What’s the first thing that comes to your mind when you see a woman in a hijab? Chances are you feel bad for her. You might even think she’s oppressed and forced to confine herself behind the veil. In all probability, you could be right about this for a large section of such Muslim women. But is that the only way to look at veiling as a practice?


The feminist movement has brought to light the backwardness of the veil, especially in countries like Iran and Saudi Arabia where it is enforced by law. Some Muslim feminists across the world have highlighted the historical fact that veiling as a practice was evident long before the rise of Islam in parts of Arabia and the ancient Near East. Others have pointed out the verses in the Quran that refer to “men who guard their modesty and women who guard their modesty” (S. 33: 35)


For many, the veil is a mechanism for patriarchal control. They often cite the discourse of how it did not originate with Islam and is thus not a religious symbol, but rather political one. For them, it’s a tool used by men to keep the women from living life on their own terms. However, it is important to note that the same piece of clothing may be a symbol of faith for others.


In certain countries, the veil is enforced. On the other hand, in some countries, a large number of veiled women do not see it as a backward practice at all. Rather, they see it as just another piece of clothing. Some women don the veil because it symbolises their commitment to Allah and see it as a symbol of worship that is commanded in the Quran. They feel a connectedness with a broader religious community of other veiled Muslim women. The veil becomes significant because it serves as an identity for Muslim women which differentiates them from other women.

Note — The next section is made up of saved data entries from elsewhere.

Calculated properties

PET-MAD-S 1.6 (machine-learned potential) gives neutral interstitial silicon in ordered Si0.75Ge0.25 (Imm2) (Si-rich limit, 32-atom supercell) a formation energy E_f of 3.68 eV.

| crystal | case | functional | remark | result |
|---|---|---|---|---|
| aqueous oxidation of the Si-H bond of Si(OSiH3)2(SiH3)-H (a cluster model of silicon's native oxide) by HO2⁻ | 3 additional explicit water molecules, 1 M etchant, stepwise oxidation | LC-ωPBE-D3(BJ)/SMD//B3LYP-D4 | this method missed its lab check | largest free energy barrier at 25 °C measured from the reactants or any preceding minimum 73.0 kJ mol⁻¹; log10 of the pseudo-first-order Eyring rate constant per bond in s⁻¹ at 25 °C and 1 mol/L etchant 0.0 |
| an extra Cd atom in organosilicate glass (SiCOH) with CH2 as a quarter of its bridges | Fermi level at mid-gap | r²SCAN | not checked against measurements; the glass is a bond-switching model; no lower charge was tried | most stable charge state 0.00 e |
| amorphous In-Ga-Zn oxide (In:Ga:Zn = 1:2:1) | O atom (bonded to 2 Ga and 1 Zn; 2.91 Å from the defect) at an O vacancy holding one H (charge +1; as H on metal; the missing O was bonded to 1 In, 1 Ga and 1 Zn; nearest metals Ga at 1.8 Å, In at 2.1 Å, Zn at 2.5 Å, Ga at 2.8 Å and Zn at 3.4 Å) | r²SCAN | such values missed their lab check; a learned potential made the glass | ¹⁷O QCC (C_Q) 5.13 MHz; electric-field-gradient (EFG) asymmetry η 0.63 |
| Rh vacancy on Si-terminated B20 RhSi(111) | unreconstructed, termination with the lowest surface energy | RPBE | the same calculation in r2SCAN missed its lab check on pure metals' adatoms; a lower path may exist; this ideal face wouldn't be stable in equilibrium | migration barrier 1.86 eV; activation energy Q for diffusion, formation plus migration, at exact stoichiometry and 300 °C 3.41 eV |
| aqueous ligand substitution [HfCl(OH)3(H2O)2] + H⁺ + Cl⁻ → [HfCl2(OH)2(H2O)2] + H2O | - | r2SCAN-D4/SMD//B3LYP-D4 with no outer waters and a literature proton hydration energy | not checked against measurements, and ωB97M-V/SMD's mean absolute error on binding constants is 8.1 log units | log K value for the reaction at 25 °C 8.1 |
| the gas-phase reaction AsH2(SMe) → AsH + MeSH | - | r2SCAN-D4//PBE0-D3(BJ) | not checked against measurements | reaction enthalpy ΔHr at T = 298 K 173.3 kJ mol⁻¹ |
| ZnO | Se_O, charge +1, spin 1/2, about C1 symmetry, nucleus: Zn with 3 O at 1.93 to 1.95 Å and 1 Se at 2.39 Å, 2.39 Å from the atom with the most spin | DD-PBE0 on HSE06 geometries | - | ⁶⁷Zn electric quadrupole coupling e²qQ/h 30.0 MHz; net spin within the atom's Voronoi cell 0.024 electrons |
| amorphous WO3 with 4.1 OH/nm² (model of the native oxide on W) | reaction HfCp2Me2 → Hf(C5H5)2Me* + Me* (HfCp2Me2 = bis(cyclopentadienyl)dimethylhafnium), 1.46 nm² supercell | rev-vdW-DF2//r2SCAN+rVV10 | r2SCAN+rVV10 missed its lab check on barriers; one patch of a glass that a learned potential made | transition-state energy relative to the adsorbed state 0.62 eV; ETS relative to the separated reactants -0.21 eV |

Pt2ZnPb2 (P-3m1)
functional: DFT-HSE06
cell volume per atom: 21.8 Å^3/atom

BC8 silicon, +1.2% uniaxial strain along [001]
functional: WC
cell volume per atom: 18.2 Å^3/atom
observed: unstrained Si (Ia-3): volume = 18.26 Å³/atom (diffraction)

Cd4SeSTe2 (Aem2)
functional: WC
cell volume per atom: 30.2 Å^3/atom

C$_{28}$H$_{18}$N$_{2}$O$_{2}$ (P2$_{1}$/c)
functional: optPBE-vdW
cell volume per atom: 9.6 Å^3/atom
observed: volume = 9.75 Å³/atom (296 K, diffraction)

AlRu$_{5}$Ti$_{4}$ (P4/mmm)
functional: DFT-PBEsol
cell volume per atom: 14.0 Å^3/atom

ordered GaTe$_{0.5}$Se$_{0.5}$ (P6$_{3}$mc)
functional: r²SCAN+D3(BJ)
cell volume per atom: 27.4 Å^3/atom

VAgCd2 (P4/mmm)
functional: LAK
cell volume per atom: 20.3 Å^3/atom

Sr2Cu3O5 (Immm), -1.5% biaxial strain in the (001) plane
functional: DFT-PBEsol
cell volume per atom: 12.0 Å^3/atom

CaNi2AlAs (I-4m2)
functional: DFT-PBEsol
cell volume per atom: 16.1 Å^3/atom

tin monoselenide (F$\bar{4}$3m)
functional: r²SCAN+rVV10
cell volume per atom: 37.2 Å^3/atom
observed: SnSe (Fm-3m): volume = 27.27 Å³/atom (diffraction)

Sr2Pt4AgBi3 (P-4m2)
functional: PET-MAD-S 1.6 (machine-learned potential)
remark: doubtful: it relaxed to a cell whose proportions differ from the given one's by over 8%
cell volume per atom: 24.5 Å^3/atom

MoZr$_{2}$Mg (P4/mmm), +2.25% uniaxial strain along [001]
functional: DFT-r2SCAN
cell volume per atom: 20.8 Å^3/atom

ordered Ga$_{2.5}$Al$_{0.5}$BN$_{4}$ (P3m1)
functional: DFT-HSE06
cell volume per atom: 9.9 Å^3/atom

marcasite iron ditelluride (Pnnm)
functional: r²SCAN+rVV10
cell volume per atom: 20.9 Å^3/atom
observed: volume = 21.44 Å³/atom (diffraction)

NbSi$_{2}$C$_{3}$ (P3m1), at 6 GPa
functional: DFT-PBEsol
cell volume per atom: 11.2 Å^3/atom

YbLaSe$_{2}$S (Cmc2$_{1}$), +1.5% uniaxial strain along [010]
functional: DFT-PBEsol
cell volume per atom: 25.1 Å^3/atom

GaIn$_{2}$Zn$_{2}$Ge (P$\bar{1}$), P-1 order with 33% unlike pairs
functional: DFT-r2SCAN
cell volume per atom: 19.9 Å^3/atom

In$_{4}$AgNi$_{2}$ (R$\bar{3}$m)
functional: DFT-HSE06
cell volume per atom: 20.0 Å^3/atom

rutile WO2 (P42/mnm), at 1.5 GPa
functional: SCAN
cell volume per atom: 10.9 Å^3/atom
observed: WO2 (P21/c) at ambient pressure: volume = 11.09 Å³/atom (diffraction)

C$_{2}$H$_{12}$Ga$_{2}$N$_{2}$ (P2$_{1}$/c)
functional: rVV10
cell volume per atom: 9.5 Å^3/atom

SnNaH (P2$_{1}$/m)
functional: DFT-PBEsol
cell volume per atom: 20.9 Å^3/atom

ZnSnPb$_{2}$Te$_{4}$ (Pm)
functional: DFT-r2SCAN
cell volume per atom: 38.5 Å^3/atom

CuLi$_{2}$AsS$_{4}$ (I$\bar{4}$2m)
functional: MACE-MPA-0 (machine-learned potential)
cell volume per atom: 20.0 Å^3/atom

Zn$_{6}$CdSe$_{7}$ (R3m), +1.5% biaxial strain in the (0001) plane
functional: DFT-HSE06
cell volume per atom: 24.4 Å^3/atom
First-principles data

Within DFT-PBE, W₃SO₁₂ (space group No. 47) is found to have a formation energy of -1.56 eV per atom.
Ag2CrSiO5 (space group P4/nmm) was studied in PBE+U, where its net magnetic moment equals 0.23 μB per atom.
Ge₇Si (space group No. 38) ([001], [100] shear strain component = +2.25%) was studied in GFN1-xTB (tight binding), where its energy relative to the unstrained cell equals 1.540 meV/atom and its shear stress equals 0.907 GPa.
NiCo₃Si₄ (space group No. 146) ((112̄0) in-plane biaxial strain of +2%, no out-of-plane cell relaxation) was studied in DFT (LDA), where its computed band gap equals 0.00 eV.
chalcopyrite GaAlAs2 (I-42d) | LDA | volume 22.5 Å³/atom
Ga3 I3 Se1 Te2 Zn3 (P31m) | MS-PBEl | hole mass (harmonic mean over directions) 0.406 m_e
Ge2 S6 Si1 (Fdd2) | GGA-PBEsol | volume 26.9 Å³/atom
V1 W3 (I4/mmm) | BEEF-vdW | volume 15.5 Å³/atom
Ag1 Al1 Se2 (R-3m) | r²SCAN | volume 23.2 Å³/atom; vs lab value: Ag1 Al1 Se2 (I-42d): volume 23.83 Å³/atom (diffraction)
Mn1 Pb1 Sr2 Te4 (P2/m) | optB88-vdW (remark: doubtful: it includes the strain energy of another functional's geometry) | energy of formation -0.95 eV/atom
Al4 As1 Bi2 Sb1 (P2/m) | r²SCAN | theoretical band gap 0.00 eV
As2 Ca1 Ni2 Sc1 (P-3m1), lattice parameters set to CaYNi2As2 values | GGA-PBEsol | density of states within about 0.2 eV of the Fermi level 0.609 states/eV per atom | Drude plasma energy (mean over directions) 3.448 eV | Drude plasma energy (in the basal plane) 4.166 eV | Drude plasma energy (along c) 0.983 eV | resistivity times mean free path, ρλ (mean over directions) 20.34 10⁻¹⁶ Ω m² | resistivity times mean free path, ρλ (in the basal plane) 14.79 10⁻¹⁶ Ω m²
BeCu2SnS4 (I-42m) | HSE | theoretical band gap 1.34 eV
Nb3Ru (Immm) | HISS | density of states within about 0.2 eV of the Fermi level 0.448 states/eV per atom | mean Fermi velocity 6.278 10⁵ m/s
Nb3In (Pm-3n) | r²SCAN | theoretical band gap 0.00 eV; vs lab value: band gap 0 eV (a metal, no gap)
Ca2 O4 Pt1 (Cmmm) | B1WC | theoretical smallest direct gap 3.265 eV
ordered SiSe1.5S0.5 (C2) | r²SCAN | longitudinal speed of sound in a polycrystal 3.773 km/s | transverse speed of sound in a polycrystal 2.278 km/s | elastic Debye temperature 255.0 K
Al2 Ga1 In1 P4 (Amm2), (001)-plane biaxial strain: +0.5% | WC | theoretical smallest direct gap 1.324 eV
Br2 Fr1 K2 O1 Rb1 (I4mm) | GGA-PBEsol (remark: doubtful) | static permittivity 8.4
NaAlS2 (C2/c) | PET-OMat-S (machine-learned potential) | volume 23.1 Å³/atom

Calculated properties

With DFT (PBEsol), we obtain for B1 K2 Na1 P2 (C2/m) a mean separation ⟨d⟩ between sodium and its 4 closest neighbors of 2.886 angstrom.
Simulation summary

Crystal, Symmetry, Functional, Remark, Result, experiment
ZrVGe, I4/mmm, DFT (r2SCAN), -, maximum on-site magnetic moment 1.26 Bohr magnetons; J_s 0.00 T; magnitude of the spin polarisation of the Fermi-level density of states 0.00 %; energy advantage of parallel spin alignment over the best alternative arrangement -48 meV per magnetic atom, -
PbV₄O₉, P4/n, r2SCAN+U, -, maximum on-site magnetic moment 0.70 Bohr magnetons; J_s 0.00 T; energy advantage of parallel spin alignment over the best alternative arrangement -2 meV per magnetic atom, -
Bi₃Fe₂GaO₉, Cc, r2SCAN+U, -, maximum on-site magnetic moment 3.90 Bohr magnetons; J_s 0.00 T; energy advantage of parallel spin alignment over the best alternative arrangement -182 meV per magnetic atom, -
FeZn₃, Pm3̄m, DFT (r2SCAN), -, maximum on-site magnetic moment 2.55 Bohr magnetons; J_s 0.50 T; magnitude of the spin polarisation of the Fermi-level density of states 26 %; energy advantage of parallel spin alignment over the best alternative arrangement 39 meV per magnetic atom, -
CuMg₅O₆, C2/m, r2SCAN+U, -, maximum on-site magnetic moment 0.71 Bohr magnetons; J_s 0.00 T; energy advantage of parallel spin alignment over the best alternative arrangement -3 meV per magnetic atom, -
WFeB, Pnma, DFT (r2SCAN), -, maximum on-site magnetic moment 2.00 Bohr magnetons; J_s 0.00 T; magnitude of the spin polarisation of the Fermi-level density of states 0.00 %; energy advantage of parallel spin alignment over the best alternative arrangement -65 meV per magnetic atom, "ordered moment 0.8 μB (for Fe, 8 K, neutron powder diffraction)"
MnCu₃, P6₃/mmc, DFT (r2SCAN), -, maximum on-site magnetic moment 3.93 Bohr magnetons; J_s 0.00 T; magnitude of the spin polarisation of the Fermi-level density of states 0.00 %; energy advantage of parallel spin alignment over the best alternative arrangement -6 meV per magnetic atom, -
KNa₃CaFe₃(PO₄)₄, Pm, DFT (r2SCAN), -, maximum on-site magnetic moment 3.40 Bohr magnetons; J_s 0.14 T; energy advantage of parallel spin alignment over the best alternative arrangement -4 meV per magnetic atom, -
Mn₃Co₃Ge₂P, P6̄2m, DFT (r2SCAN), -, maximum on-site magnetic moment 3.38 Bohr magnetons; J_s 1.24 T; magnitude of the spin polarisation of the Fermi-level density of states 44 %; energy advantage of parallel spin alignment over the best alternative arrangement 79 meV per magnetic atom, -
Ni₅O₈, R3̄m, r2SCAN+U, -, maximum on-site magnetic moment 1.67 Bohr magnetons; J_s 0.00 T; energy advantage of parallel spin alignment over the best alternative arrangement -106 meV per magnetic atom, -
La4MgW8O27, P-3c1, DFT (r2SCAN), the magnetic order is undecided, maximum on-site magnetic moment 0.08 Bohr magnetons; J_s 0.02 T; magnitude of the spin polarisation of the Fermi-level density of states 2 %; energy advantage of parallel spin alignment over the best alternative arrangement 1 meV per magnetic atom, -
La3BeTiTe3S4, P63, DFT (r2SCAN), -, maximum on-site magnetic moment 0.62 Bohr magnetons; J_s 0.00 T, -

Computed values

Formula; Case; Functional; Remark; O K-edge absorption onset at a cross section of 0.25 Mb [eV]; Absorption-weighted mean photon energy ⟨E⟩ at the O K edge from 528 to 548 eV [eV]; O K-edge XANES peak energy (peak 1 of 4) [eV]; Position of the 2nd of 4 oxygen K-edge absorption peaks [eV]; O K-edge absorption peak energy (3rd of 4 peaks) [eV]; O K-edge XANES peak energy (peak 4 of 4) [eV]
InGaZnO4 quenched into the amorphous state at 270 K ps⁻¹; "O atom (of a hydroxyl; neighbours Zn at 2.09 Å (which has 4 O), In at 2.18 Å (5 O), In at 2.23 Å (5 O); H at 1.027 Å; 1.03 Å from the defect) at interstitial H (charge +1; as a hydroxyl; nearest metals In at 2.4 Å, In at 2.6 Å, Zn at 2.8 Å, Zn at 2.8 Å and Ga at 2.8 Å), 1 eV broadening, energy scale calibrated to ZnO's measured peak"; r²SCAN with half a core hole; "such values missed their lab check; a learned potential made the glass"; 532.80; 540.07; 534.6; 537.8; 541.7; 545.9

DFT results

* In4AlGaAs2Sb4 (Cm), -1% biaxial strain in the (010) plane: DFT-PBEsol a 7.557 angstrom, cell parameter along the b axis 13.38 angstrom, lattice constant c 7.559 angstrom, ρ 5.508 g/cm3, nearest-neighbor distance averaged over all atoms 2.602 angstrom, shortest Al–neighbor distance in the first coordination shell 2.522 angstrom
DFT results

Calculations on NbMoRu6 (space group P4/mmm) ((001) in-plane biaxial strain of +3%) with r²SCAN yield an out-of-plane strain normal to (001) of -3.293 %.
Calculations on GeTaCSn (space group P3m1) with LDA (remark: doubtful: it includes the strain energy of another functional's geometry) yield a formation enthalpy of 0.63 eV/atom.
Calculated properties

compound & case & method & remark & result \\
\hline
fluorite calcium fluoride & migration of the As interstitial, path: the lowest for long-range travel within one plane, charge -1 & r2SCAN & a rival form or path lies close; not checked against measurements & activation energy for migration under hydrostatic strain, volume change -1.5% 0.119 eV; lowest migration barrier over all orientations under -2% biaxial strain in the (001) plane 0.106 eV; lowest migration barrier over all orientations with uniaxial stress along [110] giving -1% strain 0.133 eV \\
adsorbed CN layer on the Si-terminated (210) surface of HfSi (lattice constants b < c < a) & 1.07 nm² surface supercell & RPBE//rev-vdW-DF2 & not checked against measurements; at best metastable in rev-vdW-DF2 & average formation energy per adsorbate at a coverage of 7.5 nm⁻², relative to gas-phase CH$_4$, NH$_3$ and H$_2$ 3.03 eV \\
one chlorine atom introduced into the amorphous Ta$_4$N$_5$ structure & in one cell, at the highest saddle of the easiest endless path, with nearby atoms Ta 2.47, N 2.53, N 2.55, Ta 2.55, N 2.58, Ta 2.60, Ta 2.78, N 2.81, Ta 2.81, Ta 2.96 Å away & r2SCAN & a learned potential made the glass & Cl net atomic charge (Bader partitioning) -0.77 e; approximate V̄_Cl per atom 18.5 Å³; largest displacement magnitude among host atoms (on N) 1.26 Å \\
SiMe3(NHSiMe3) adsorbed on fluorinated monoclinic HfO2(001), with 7.6 bridging F per nm² & not dissociated, surface concentration 0.95E14 cm-2 & r2SCAN+rVV10 & one of several forms of this termination; the surface is metastable, as it has a lower form & adsorption-induced deformation energy of the surface 0.19 eV; adsorbate contribution to the deformation energy 0.16 eV; interaction energy of adsorbate and substrate frozen in their adsorbed geometries -1.42 eV; E$_c$^nl contribution to E$_{ads}$ -0.61 eV \\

| formula | symmetry | theory | result | measured |
|---|---|---|---|---|
| B1 SrO | - | G0W0 from r2SCAN | least direct gap by G0W0 from r2SCAN 5.74 eV; excess of the least direct gap over the band gap by G0W0 from r2SCAN 0.13 eV | smallest direct gap = 5.79 eV (NaCl type, single crystal, 2 K, direct gap at X point) |
| cubic copper protactinium selenide (Cu3PaSe4) | P-43m, no. 215 | HSE06 | theoretical least direct gap 1.30 eV | - |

They also contradict the claims of restrictions on their movement and believe that the veil actually makes them feel more secure and free to roam around and not wearing the veil often makes them uncomfortable. For such women in secular countries, however, the fact that they wish to veil becomes more of a problem than the other way around. Since the image around the veil is that of oppression, these women are looked at with pity or disgust for following such a practice. In countries like France and Belgium for example, they are restricted by law to don their hijab or other forms of the veil.


Even if they do choose to veil, certain activities such as dancing or any sport require them to remove the veil while conducting the activity since it is uncomfortable and often gets in the way. They thus, have to adhere to those rules or have to struggle with the veil if they do not wish to part from it.

It was for this reason that Nike introduced a hijab custom designed so that a Muslim woman who wanted to cover her head could still work out. Religious female Muslim athletes trying to find a way of dressing modestly while still competing in high-level sporting events like the Olympics, finally found a covering that was suitable for their activities. The sportswear giant said it was inspired by Saudi Arabian runner Sarah Attar, who competed in the 800m race at the London 2012 Olympics wearing a hijab, and Emirati weightlifter Amna Al Haddad, who competed in the 2016 Olympics in Rio.


Nike received a mixed array of reactions for this invention. While a large number of people applauded them for creating inclusivity in the sporting world, they also received backlash from a large number of people for supporting an oppressive cause. People also spoke about how Nike supported body shaming and #boycottNike became a trending topic.


What’s important is to realize that at both extremes, where women are forced to veil or forced to give it up, it is actually the women who are losing out. They lose their freedom to voice their own opinions and to dress the way they want to. This deviates from feminism’s ideology itself, instead of actually liberating the women. We must thus focus on both aspects of the dichotomy since a single solution is going to get us nowhere.